Exercise details
According to the passage below on geography and international relations, what are the territories marked as the Global North and Global South built upon?

Document passage
▬▬▬
The works of critical, feminist and postcolonial theorists have shifted the orientation of IR scholarship to consider the different configurations and effects of international politics when attentive to various objects, subjects and power relations circulating within critical geographies (Sylvester 1994; Walker 1993; Chowdhry and Nair 2002). These interventions heed the exclusions of canonical IR theories and teachings and question its role in shaping global places, scales, networks and spatial relations.
We argue that the critiques of postcolonial feminists and critical feminisms have contributed epistemic, knowledge frameworks, and material insights into hegemonic power relations, and in particular global violence. More specifically, such theorizations have raised questions about the ‘geopolitical’ in order to transform IR’s contentious emphasis on geographical and territorial realms of power. Mainstream IR constructions of global violence are explained through static constructions of geography that territorialize where violence is and who are the victims, perpetrators and protectors…Such discourses often elide the power relationships and structures of inequality that make rights claims possible through the regulation of national and international ‘citizenship.’
Unequal migration patterns of people and labor, often forced, from Second-Third World countries to the First World and from rural areas to urban, a proliferation of borderland territories, an increased number of export free trade zones and refugee camps within and between states have redrawn static boundaries worldwide. Territories marked as the Global North and Global South are built upon histories of struggle and contestation and geographies of segregation. In other words, the mobility of bodies (people and knowledge) troubles perceived geographical immobility. We are arguing that homogeneous and static constructions of geography that contain known subjects and objects of study rely on histories of segregation to reconstruct anew the world (Agathangelou forthcoming). Such histories represent gender, race, sexuality, religion and nation as separate moments and entities, which we argue, amongst others (i.e., Grewal 2005), propagate violent inequalities through the knowledge claims of global power and forms of justice. What are the ways First World discourses of women’s rights as human rights necessitate the violence and victimization of Others within the Global South? How does geography inform and become informed by international relations and frameworks of justice? Why is geography a crucial concern for feminist theorizations, methods, pedagogies and praxes of global and gender politics?
▬▬▬
Material provided
Computed values

When TaNbAsP (Imm2) is calculated with PET-OMat-S (machine-learned potential), the Hill-averaged shear modulus GH is 100.1 GPa and the Young's modulus (Voigt–Reuss–Hill average) is 253.6 GPa.
We ran PBEsol on orthorhombic ordered Ga0.6Al0.4As0.2Sb0.8 (Imm2, #44) and found that its Hill-averaged shear modulus GH is 31.47 GPa, its Young's modulus (Voigt–Reuss–Hill average) is 79.33 GPa, its Poisson's ratio (Voigt–Reuss–Hill average) is 0.261 and its Vickers hardness predicted by an empirical model is 4.751 GPa.
We ran PBEsol on rhombohedral InAlO3 (R32, #155) and found that its Hill-averaged shear modulus GH is 90.11 GPa, its Young's modulus (Voigt–Reuss–Hill average) is 235.2 GPa, its elastic tensor component C11 is 355.2 GPa, its elastic tensor component C12 is 169.9 GPa, its elastic tensor component C13 is 121.3 GPa and its elastic tensor component C33 is 293.7 GPa.
When monoclinic Zn3Ti2Ge3 (C2/m, #12) is calculated with PET-OMat-S (machine-learned potential), the Hill-averaged shear modulus GH is 43.33 GPa, the Young's modulus (Voigt–Reuss–Hill average) is 112.3 GPa and the Poisson's ratio (Voigt–Reuss–Hill average) is 0.296.
When cubic LiInW2O6 (Fm-3m, #225) is calculated with PET-MAD-S 1.6 (machine-learned potential), the Hill-averaged shear modulus GH is 99.68 GPa, the Young's modulus (Voigt–Reuss–Hill average) is 259.7 GPa, the largest normal-mode wavenumber at the simulation cell's Brillouin-zone center is 810.9 cm-1, the Poisson's ratio (Voigt–Reuss–Hill average) is 0.303, the longitudinal sound velocity vl (polycrystalline) is 6.623 km/s and the S-wave velocity of the polycrystalline material is 3.522 km/s.
We ran PBE on rhombohedral ordered Mg0.5Zn0.5SnO3 (R3, #146) and found that its Hill-averaged shear modulus GH is 57.92 GPa, its Young's modulus (Voigt–Reuss–Hill average) is 152.9 GPa, its largest normal-mode wavenumber at the simulation cell's Brillouin-zone center is 590.4 cm-1, its ΔE_mix vs. R-3 ZnSnO3 and R-3 MgSnO3 is -1.967 meV/atom and its hole eff. mass (directional harmonic avg.) is 2.218 m_e.
We ran PET-OMat-S (machine-learned potential) on Cd2Zn6S6TeSe (Pm) and found that its Hill-averaged shear modulus GH is 24.65 GPa, its Young's modulus (Voigt–Reuss–Hill average) is 64.67 GPa, its largest normal-mode wavenumber at the simulation cell's Brillouin-zone center is 318.3 cm-1, its ΔE_mix vs. R3m CdZn3S3Se and R3m CdZn3S3Te is 1.216 meV/atom, its Poisson's ratio (Voigt–Reuss–Hill average) is 0.311 and its longitudinal sound velocity vl (polycrystalline) is 4.452 km/s.
We ran PET-OMat-S (machine-learned potential) on Li3Mo2AlO6 (C2/m) and found that its Hill-averaged shear modulus GH is 57.89 GPa and its Young's modulus (Voigt–Reuss–Hill average) is 143.8 GPa.
When rhombohedral Au6AsPS6 (R3, #146) is calculated with PET-MAD-S 1.6 (machine-learned potential), the Hill-averaged shear modulus GH is 8.87 GPa, the Young's modulus (Voigt–Reuss–Hill average) is 24.18 GPa, the largest normal-mode wavenumber at the simulation cell's Brillouin-zone center is 415.2 cm-1, the ΔE_mix vs. R3c Au3AsS3 and R3c Au3PS3 is 0.938 meV/atom, the Poisson's ratio (Voigt–Reuss–Hill average) is 0.362 and the longitudinal sound velocity vl (polycrystalline) is 2.272 km/s.
When rhombohedral ordered SnSe0.5S1.5 (R-3m, #166) is calculated with PBE, the Hill-averaged shear modulus GH is 23.23 GPa, the Young's modulus (Voigt–Reuss–Hill average) is 57.35 GPa, the ΔE_mix vs. Fd-3m SnS2 and Fd-3m SnSe2 is 2.074 meV/atom, the Poisson's ratio (Voigt–Reuss–Hill average) is 0.235, the longitudinal sound velocity vl (polycrystalline) is 3.858 km/s and the S-wave velocity of the polycrystalline material is 2.272 km/s.
When alpha-Sn (Fd-3m) is calculated with GFN1-xTB (tight binding), the Hill-averaged shear modulus GH is 16.85 GPa, the Young's modulus (Voigt–Reuss–Hill average) is 46.13 GPa, the elastic tensor component C11 is 74.50 GPa, the elastic tensor component C12 is 50.95 GPa, the elastic tensor component C44 is 21.41 GPa and the Poisson's ratio (Voigt–Reuss–Hill average) is 0.369. Measurements on it find a C11 of 69 GPa (inelastic neutron scattering), a C12 of 29.3 GPa (inelastic neutron scattering) and a C44 of 36.2 GPa (gray tin, 300 K). Measurements on Sn (I41/amd) find a shear modulus of 17.2 GPa and a Young's modulus of 55 GPa (polycrystal, rolled). Measurements on Sn (beta (white tin), I41/amd) find a Poisson's ratio of 0.33.
When AlIn2Ga9Se3S9 (P31m) is calculated with MACE-MPA-0+D3(BJ) (machine-learned potential), the Hill-averaged shear modulus GH is 22.15 GPa, the Young's modulus (Voigt–Reuss–Hill average) is 54.88 GPa, the largest normal-mode wavenumber at the simulation cell's Brillouin-zone center is 410.6 cm-1, the ΔE_mix vs. P3m1 InGa3SeS3 and P3m1 AlGa3SeS3 is -2.549 meV/atom and the Poisson's ratio (Voigt–Reuss–Hill average) is 0.239.
We ran PET-MAD-S 1.6 (machine-learned potential) on monoclinic Ta2WMo2 (C2/m, #12) and found that its Hill-averaged shear modulus GH is 78.63 GPa and its Young's modulus (Voigt–Reuss–Hill average) is 206.6 GPa.
When monoclinic lutetium pyrosilicate (C2/m, #12) is calculated with MACE-MPA-0 (machine-learned potential), the Hill-averaged shear modulus GH is 70.67 GPa and the Young's modulus (Voigt–Reuss–Hill average) is 183.9 GPa. As measured, Lu2Si2O7 (C2/m) has a Young's modulus of 178 GPa.
When SnF2 (Fm-3m) is calculated with PBEsol, the Hill-averaged shear modulus GH is 22.31 GPa, the Young's modulus (Voigt–Reuss–Hill average) is 61.21 GPa, the elastic tensor component C11 is 115.3 GPa, the elastic tensor component C12 is 61.89 GPa, the elastic tensor component C44 is 19.77 GPa and the largest normal-mode wavenumber at the simulation cell's Brillouin-zone center is 318.5 cm-1. When SnF2 (monoclinic, C2/c) is measured, the shear modulus is 12.06 GPa (single crystal, 293 K, Hill average of single-crystal constants, ultrasonic pulse).
When rhombohedral Na2Sr6BiSbO12 (R-3, #148) is calculated with SevenNet-0+D3(BJ) (machine-learned potential), the Hill-averaged shear modulus GH is 48.90 GPa, the Young's modulus (Voigt–Reuss–Hill average) is 124.2 GPa, the largest normal-mode wavenumber at the simulation cell's Brillouin-zone center is 621.2 cm-1, the ΔE_mix vs. R-3c NaSr3BiO6 and R-3c NaSr3SbO6 is 0.870 meV/atom, the Poisson's ratio (Voigt–Reuss–Hill average) is 0.270 and the longitudinal sound velocity vl (polycrystalline) is 5.316 km/s.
▬▬▬
Answer to the problem
Histories of struggle and contestation and geographies of segregation.